Oil prices rose early on Wednesday in Europe in subdued and choppy trade as the markets expect the Fed’s interest rate decision in the early afternoon ET.
As of 2:30 am ET, the US benchmark WTI Crude was up by 1.04% at $84.78. Brent Crude, the international benchmark, traded 1.09% higher at $91.57.
Oil prices settled lower on Tuesday, amid expectations that the Fed would announce another rate hike of 75 basis points, a third consecutive such increase.
Fears that the aggressive rate hikes would accelerate the economic slowdown and lead to a recession – thus depressing oil demand growth – have been weighing on the oil and equity markets in recent days.
The Fed has more work to do in taming inflation and the key interest rate needs to move up to above 4% by early 2023 and stay there, Cleveland Federal Reserve Bank President Loretta Mester said at the end of August.
The Fed’s current target policy rate is in the 2.25%-2.5% range, after two consecutive hikes of 75 basis points, or 0.75%.
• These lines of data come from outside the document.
Si 17.892 15.451 4.626
C 18.005 17.35 4.632
Si 16.254 17.994 4.63
Si 27.38 -2.064 4.674
C 6.595 -0.402 4.688
Si 3.181 0.298 4.667
Si 26.668 2.972 4.676
C 11.026 -0.535 4.835
C 26.893 -0.232 4.799
C 9.484 -0.555 5.512
Si 8.974 -2.385 5.97
C 17.58 -17.964 6.142
Si 19.371 -17.344 6.146
C 19.455 -15.448 6.145
Si 15.94 -14.798 6.145
Si 21.245 -14.825 6.144
C 15.971 -12.904 6.144
C 21.283 -12.921 6.142
Si 14.209 -12.277 6.144
Si 19.515 -12.289 6.145
Si 24.853 -12.309 6.135
C 14.206 -10.401 6.133
C 19.519 -10.396 6.144
C 24.862 -10.398 6.14
Si 12.43 -9.788 6.141
Si 17.747 -9.764 6.149
Si 23.083 -9.755 6.143
Si 28.432 -9.76 6.14
C 12.413 -7.916 6.136
C 17.72 -7.873 6.145
C 23.074 -7.844 6.146
C 28.441 -7.831 6.147
Si 8.881 -7.352 6.121
Si 14.169 -7.279 6.148
Si 19.492 -7.238 6.147
Si 24.859 -7.197 6.147
Si 30.235 -7.205 6.139
C 8.891 -5.505 6.092
C 14.131 -5.407 6.146
C 19.436 -5.351 6.148
C 30.26 -5.288 6.135
Si 10.643 -4.886 6.136
Si 5.408 -4.812 6.134
Si 21.203 -4.704 6.147
Si 32.082 -4.689 6.144
C 10.654 -3.056 6.146
C 5.492 -2.926 6.136
C 21.085 -2.811 6.144
C 32.163 -2.783 6.139
Si 19.266 -2.196 6.15
Si 30.375 -2.108 6.127
C 24.233 -0.261 6.104
C 36.012 -0.303 6.15
C 30.642 -0.215 6.08
Si 22.489 0.351 6.129
Si 32.497 0.37 6.125
C 11.689 2.12 6.141
Si 7.953 2.724 6.09
C 7.958 4.646 6.125
Si 9.759 5.284 6.144
Si 7.978 7.864 6.146
C 24.828 -5.285 6.152
Si 15.875 -4.745 6.15
Si 26.619 -4.617 6.186
C 15.774 -2.858 6.156
C 26.563 -2.683 6.247
Si 13.989 -2.254 6.158
Si 3.791 -2.238 6.166
Si 24.642 -2.115 6.167
C 13.784 -0.368 6.182
C 4.056 -0.345 6.226
C 19.055 -0.313 6.152
Si 11.99 0.229 6.226
Si 0.5 0.322 6.167
Si 17.241 0.311 6.165
C 6.099 2.141 6.183
C 17.067 2.203 6.162
C 22.345 2.246 6.152
C 32.699 2.258 6.156
C 27.515 2.356 6.227
Si 13.465 2.795 6.153
Si 18.824 2.841 6.159
Si 24.064 2.933 6.155
Si 29.268 2.947 6.176
Si 34.482 2.864 6.159
C 13.382 4.688 6.155
C 18.741 4.728 6.159
C 24.028 4.803 6.159
C 29.295 4.824 6.168
Si 15.16 5.339 6.156
Si 20.5 5.372 6.161
Si 25.781 5.442 6.181
Si 31.064 5.425 6.158
C 9.758 7.211 6.152
C 15.123 7.24 6.158
C 20.463 7.261 6.161
C 25.77 7.31 6.168
Si 13.334 7.86 6.156
Si 18.683 7.878 6.16
Si 23.993 7.902 6.163
Si 29.31 7.918 6.157
C 13.333 9.765 6.158
C 18.673 9.765 6.16
C 23.985 9.769 6.157
Si 11.555 10.415 6.159
Si 16.898 10.399 6.16
Si 22.211 10.39 6.159
C 11.574 12.333 6.163
C 16.919 12.298 6.162
C 22.218 12.269 6.158
Si 13.369 12.949 6.164
Si 18.7 12.919 6.162
Si 23.99 12.866 6.153
C 13.418 14.849 6.167
C 18.754 14.809 6.164
Si 20.539 15.43 6.163
Si 15.225 15.466 6.166
C 15.335 17.365 6.169
Si 18.914 17.98 6.175
Si 5.933 0.244 6.277
Si 27.169 0.538 6.526
Si 9.406 0.205 7.357
C 8.073 -3.028 7.517
Si 8.029 -4.876 7.612
Si 25.078 0.535 7.559
C 8.968 2.095 7.568
C 20.232 -17.979 7.688
C 22.119 -15.465 7.684
C 16.807 -15.432 7.682
Si 23.921 -14.851 7.677
Si 18.586 -14.81 7.682
C 13.328 -12.879 7.683
C 18.623 -12.912 7.682
C 23.952 -12.938 7.677
Si 16.86 -12.284 7.682
Si 22.18 -12.296 7.681
C 11.554 -10.409 7.682
C 16.859 -10.399 7.682
C 22.189 -10.394 7.682
C 27.538 -10.408 7.678
Si 9.774 -9.807 7.679
Si 15.088 -9.774 7.682
Si 20.411 -9.761 7.683
Si 25.759 -9.754 7.68
C 9.766 -7.943 7.666
C 15.064 -7.894 7.681
C 20.39 -7.862 7.685
C 25.761 -7.831 7.685
Si 11.527 -7.323 7.681
Si 16.825 -7.253 7.684
Si 22.169 -7.224 7.685
Si 27.549 -7.187 7.69
C 6.258 -5.457 7.671
C 11.51 -5.464 7.684
C 16.773 -5.371 7.687
C 22.118 -5.33 7.687
C 27.556 -5.267 7.702
Si 13.241 -4.785 7.684
Si 18.528 -4.723 7.687
Si 23.893 -4.675 7.689
Si 29.385 -4.655 7.688
C 2.89 -2.871 7.697
C 13.168 -2.897 7.697
C 18.412 -2.833 7.689
C 23.775 -2.781 7.691
C 29.454 -2.758 7.689
Si 6.373 -2.358 7.681
Si 11.396 -2.309 7.681
Si 16.611 -2.215 7.697
Si 21.939 -2.174 7.688
Si 33.118 -2.174 7.683
C 11.156 -0.422 7.747
C 1.346 -0.316 7.706
C 16.391 -0.332 7.713
C 21.692 -0.293 7.686
C 33.361 -0.279 7.656
Si 3.153 0.302 7.723
Si 14.57 0.284 7.738
Si 19.893 0.329 7.695
Si 35.163 0.335 7.68
Si 29.926 0.394 7.68
C 3.353 2.195 7.706
C 14.381 2.176 7.705
C 19.724 2.22 7.697
C 30.083 2.29 7.714
C 24.911 2.387 7.707
Si 5.183 2.797 7.699
Si 10.752 2.758 7.67
Si 16.153 2.822 7.701
Si 21.468 2.865 7.695
Si 31.857 2.894 7.699
C 5.248 4.698 7.69
C 10.688 4.66 7.686
C 16.067 4.712 7.697
C 21.396 4.749 7.7
C 26.666 4.848 7.729
C 31.921 4.784 7.697
Si 7.057 5.309 7.663
Si 12.469 5.316 7.694
Si 17.837 5.355 7.698
Si 23.146 5.403 7.706
Si 28.426 5.458 7.704
C 7.076 7.231 7.682
C 12.443 7.227 7.696
C 17.798 7.25 7.698
C 23.12 7.283 7.703
C 28.43 7.324 7.697
Si 10.654 7.855 7.693
Si 16.012 7.87 7.698
Si 21.341 7.887 7.7
Si 26.651 7.915 7.703
C 10.657 9.773 7.697
C 16.007 9.765 7.699
C 21.33 9.765 7.698
C 26.651 9.776 7.692
Si 14.229 10.402 7.699
Si 19.558 10.396 7.699
Si 24.869 10.383 7.694
C 14.252 12.309 7.702
C 19.573 12.287 7.7
C 24.868 12.25 7.69
Si 16.041 12.93 7.702
Si 21.347 12.899 7.697
C 16.096 14.824 7.704
C 21.39 14.781 7.698
Si 17.892 15.45 7.705
C 18.006 17.347 7.711
Si 16.257 17.994 7.707
Si 27.661 -2.092 7.763
Si 26.662 2.991 7.758
C 6.746 -0.522 7.913
C 28.156 -0.238 7.893
C 8.278 -0.527 8.627
Si 8.808 -2.356 9.061
Si 7.942 2.72 9.127
C 17.575 -17.964 9.221
Si 19.367 -17.343 9.224
C 19.452 -15.447 9.222
Si 15.95 -14.785 9.222
Si 21.242 -14.823 9.221
C 15.978 -12.897 9.222
C 21.281 -12.92 9.22
Si 14.212 -12.279 9.223
Si 19.513 -12.289 9.22
Si 24.855 -12.311 9.213
C 14.208 -10.404 9.232
C 19.518 -10.396 9.223
C 24.864 -10.399 9.22
Si 12.432 -9.792 9.22
Si 17.746 -9.765 9.217
Si 23.083 -9.756 9.222
Si 28.432 -9.759 9.22
C 12.419 -7.926 9.215
C 17.719 -7.874 9.223
C 23.075 -7.845 9.223
C 28.441 -7.83 9.229
Si 8.881 -7.339 9.2
Si 14.171 -7.28 9.214
Si 19.491 -7.239 9.223
Si 24.859 -7.199 9.224
Si 30.235 -7.205 9.231
C 8.88 -5.48 9.175
C 14.134 -5.408 9.22
C 19.434 -5.352 9.226
C 24.831 -5.289 9.225
C 30.262 -5.288 9.239
Si 5.409 -4.818 9.22
Si 10.617 -4.83 9.204
Si 15.874 -4.743 9.224
Si 21.201 -4.706 9.225
Si 32.088 -4.697 9.23
Si 26.622 -4.62 9.231
C 5.497 -2.94 9.228
C 10.576 -2.937 9.211
C 15.771 -2.854 9.233
C 21.079 -2.816 9.226
C 32.183 -2.801 9.234
C 26.571 -2.687 9.234
Si 3.786 -2.248 9.236
Si 13.98 -2.248 9.241
Si 19.264 -2.198 9.229
Si 24.682 -2.119 9.2
Si 30.413 -2.112 9.225
C 19.045 -0.316 9.228
C 36.002 -0.301 9.231
C 24.409 -0.237 9.156
C 30.82 -0.247 9.17
Si 0.505 0.32 9.249
Si 17.246 0.312 9.241
Si 22.553 0.36 9.204
Si 32.564 0.36 9.207
C 6.069 2.132 9.222
C 11.662 2.119 9.241
C 17.07 2.203 9.237
C 22.354 2.247 9.237
C 32.71 2.258 9.232
Si 2.488 2.83 9.248
Si 13.453 2.783 9.245
Si 18.824 2.843 9.234
Si 34.486 2.869 9.232
Si 29.276 2.999 9.248
C 7.954 4.643 9.181
C 13.377 4.681 9.236
C 18.741 4.73 9.236
C 29.301 4.854 9.238
Si 9.759 5.28 9.22
Si 15.157 5.335 9.237
Si 20.5 5.374 9.238
Si 31.07 5.436 9.237
C 9.757 7.209 9.23
C 15.122 7.239 9.237
C 20.463 7.262 9.238
C 25.773 7.312 9.246
Si 7.977 7.864 9.225
Si 13.333 7.861 9.237
Si 18.683 7.878 9.237
Si 23.994 7.903 9.241
Si 29.311 7.919 9.237
C 13.332 9.768 9.238
C 18.673 9.765 9.237
C 23.988 9.77 9.235
Si 11.553 10.42 9.236
Si 16.898 10.399 9.238
Si 22.212 10.39 9.236
C 11.568 12.344 9.24
C 16.919 12.298 9.24
C 22.218 12.27 9.235
Si 18.7 12.918 9.239
Si 23.99 12.868 9.229
Si 13.367 12.951 9.239
C 18.754 14.808 9.242
C 13.412 14.852 9.241
Si 20.539 15.427 9.24
Si 15.223 15.467 9.243
C 15.329 17.366 9.244
Si 18.912 17.979 9.25
C 13.699 -0.368 9.296
C 3.974 -0.349 9.265
Si 5.767 0.241 9.301
Si 11.82 0.22 9.342
C 27.527 2.378 9.304
Si 24.07 2.929 9.257
C 24.031 4.801 9.256
Si 25.782 5.444 9.262
Si 27.876 0.565 9.599
Si 8.34 0.215 10.448
Si 29.97 0.54 10.628
C 9.767 -7.946 10.74
Si 11.523 -7.32 10.741
C 11.508 -5.459 10.738
Si 8.02 -4.867 10.711
C 8.059 -3.007 10.651
C 21.692 -0.293 10.735
C 8.796 2.082 10.658
Si 7.064 5.295 10.743
C 20.23 -17.977 10.763
Si 22.038 -17.359 10.766
C 22.118 -15.463 10.759
C 16.805 -15.434 10.761
Si 18.585 -14.812 10.761
Si 23.92 -14.849 10.752
C 13.328 -12.878 10.769
C 18.622 -12.913 10.761
C 23.951 -12.937 10.753
Si 16.86 -12.287 10.758
Si 22.178 -12.295 10.758
C 11.564 -10.41 10.765
C 16.86 -10.399 10.76
C 22.185 -10.394 10.762
C 27.537 -10.409 10.755
Si 9.774 -9.807 10.757
Si 15.1 -9.765 10.754
Si 20.406 -9.759 10.761
Si 25.76 -9.753 10.758
C 15.064 -7.891 10.758
C 20.391 -7.86 10.762
C 25.76 -7.829 10.763
Si 16.827 -7.248 10.757
Si 22.172 -7.221 10.762
Si 27.545 -7.178 10.768
C 6.258 -5.463 10.752
C 16.772 -5.371 10.764
C 22.124 -5.325 10.764
C 27.534 -5.243 10.781
Si 13.248 -4.801 10.759
Si 18.528 -4.723 10.764
Si 23.904 -4.668 10.762
Si 29.339 -4.604 10.765
C 2.892 -2.865 10.776
C 13.184 -2.923 10.77
C 18.41 -2.834 10.768
C 23.808 -2.766 10.754
C 29.337 -2.629 10.761
Si 11.415 -2.364 10.782
Si 6.377 -2.298 10.764
Si 16.611 -2.216 10.772
Si 21.95 -2.172 10.758
Si 33.128 -2.175 10.764
Si 27.38 -2.064 10.829
C 6.595 -0.402 10.843
C 1.361 -0.316 10.796
C 16.405 -0.333 10.779
C 33.361 -0.281 10.762
Si 3.181 0.298 10.822
Si 14.595 0.287 10.796
Si 19.891 0.328 10.757
Si 35.16 0.336 10.772
Si 25.118 0.387 10.755
C 3.368 2.189 10.79
C 14.397 2.179 10.778
C 19.719 2.219 10.772
C 24.958 2.286 10.788
C 30.141 2.393 10.777
Si 10.683 2.685 10.754
Si 5.203 2.782 10.783
Si 16.161 2.825 10.776
Si 21.461 2.865 10.773
Si 31.891 2.936 10.773
Si 26.668 2.973 10.831
C 10.655 4.62 10.765
C 5.255 4.688 10.771
C 16.072 4.713 10.775
C 21.393 4.75 10.776
C 26.664 4.835 10.805
C 31.94 4.813 10.775
Si 12.452 5.296 10.771
Si 17.84 5.356 10.775
Si 23.14 5.416 10.782
Si 28.425 5.447 10.787
C 7.079 7.223 10.76
C 12.435 7.216 10.773
C 17.799 7.251 10.776
C 23.116 7.29 10.779
C 28.43 7.318 10.78
Si 10.652 7.855 10.77
Si 16.014 7.871 10.775
Si 21.339 7.89 10.777
Si 26.652 7.913 10.782
C 10.657 9.773 10.774
C 16.007 9.765 10.776
C 21.329 9.767 10.775
C 26.651 9.774 10.773
Si 14.23 10.405 10.776
Si 19.557 10.396 10.776
Si 24.87 10.385 10.773
C 14.251 12.312 10.778
C 19.572 12.286 10.777
C 24.869 12.254 10.767
Si 16.041 12.931 10.778
Si 21.346 12.898 10.775
C 16.096 14.826 10.781
C 21.389 14.779 10.777
Si 17.892 15.451 10.782
C 18.005 17.35 10.788
Si 16.254 17.994 10.785
C 11.026 -0.535 10.991
C 26.893 -0.231 10.954
C 9.484 -0.555 11.667
C 30.642 -0.215 12.235
Si 7.953 2.724 12.246
C 24.233 -0.261 12.259
Si 0.5 0.322 12.323
Si 17.241 0.311 12.321
Si 22.489 0.351 12.285
Si 32.497 0.37 12.28
C 6.099 2.141 12.339
C 11.689 2.12 12.297
C 17.067 2.202 12.318
C 22.345 2.246 12.307
C 32.699 2.258 12.31
Si 13.465 2.795 12.308
Si 18.824 2.841 12.314
Si 24.064 2.934 12.31
Si 29.268 2.947 12.331
Si 34.482 2.864 12.313
C 7.958 4.646 12.281
C 13.382 4.688 12.311
C 18.741 4.728 12.315
C 24.028 4.803 12.314
C 29.295 4.824 12.324
Si 9.759 5.284 12.3
Si 15.16 5.339 12.312
Si 20.5 5.372 12.316
Si 25.781 5.442 12.336
Si 31.064 5.425 12.317
C 9.758 7.211 12.307
C 15.123 7.24 12.313
C 20.463 7.261 12.316
C 25.77 7.31 12.322
Si 7.978 7.864 12.302
Si 13.334 7.86 12.311
Si 18.683 7.878 12.315
Si 23.993 7.902 12.318
Si 29.31 7.918 12.317
C 13.333 9.765 12.313
C 18.673 9.765 12.315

Most analysts expect today’s Fed hike to be another 75 basis points, but many say it will be more important what the Fed says about future rate hikes to fight inflation and their expected impact on the economy.
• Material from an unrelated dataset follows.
Relaxed crystal structures

CaMnFe4O8 (R3m), relaxed in r2SCAN+U:
{"group": "R3m", "cell": {"a": 6.093, "c": 15.224}, "sites": [["Fe", "3a", 0, 0, 0.125], ["Ca", "3a", 0, 0, 0.8789], ["Mn", "3a", 0, 0, 0.5036], ["Fe", "9b", 0.5034, 0.4966, 0.0027], ["O", "3a", 0, 0, 0.2605], ["O", "3a", 0, 0, 0.7377], ["O", "9b", 0.1717, 0.8283, 0.0827], ["O", "9b", 0.8124, 0.1876, 0.9316]]}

According to the September CNBC Fed Survey, the Fed is expected to continue with the tightening policy until the rate peaks at 4.26% in March 2023.
Concerns about oil supply with the coming EU embargo on Russian oil provided some support to oil prices in the early morning in Europe on Wednesday. Seaborne crude oil exports out of Russia have dropped by 900,000 barrels per day (bpd) in the past two weeks compared to the last week of August, according to estimates by Bloomberg from earlier this week.
Yet, most oil traders – as well as the global financial markets – are not showing risk appetite as they await the Fed’s policy decision later today.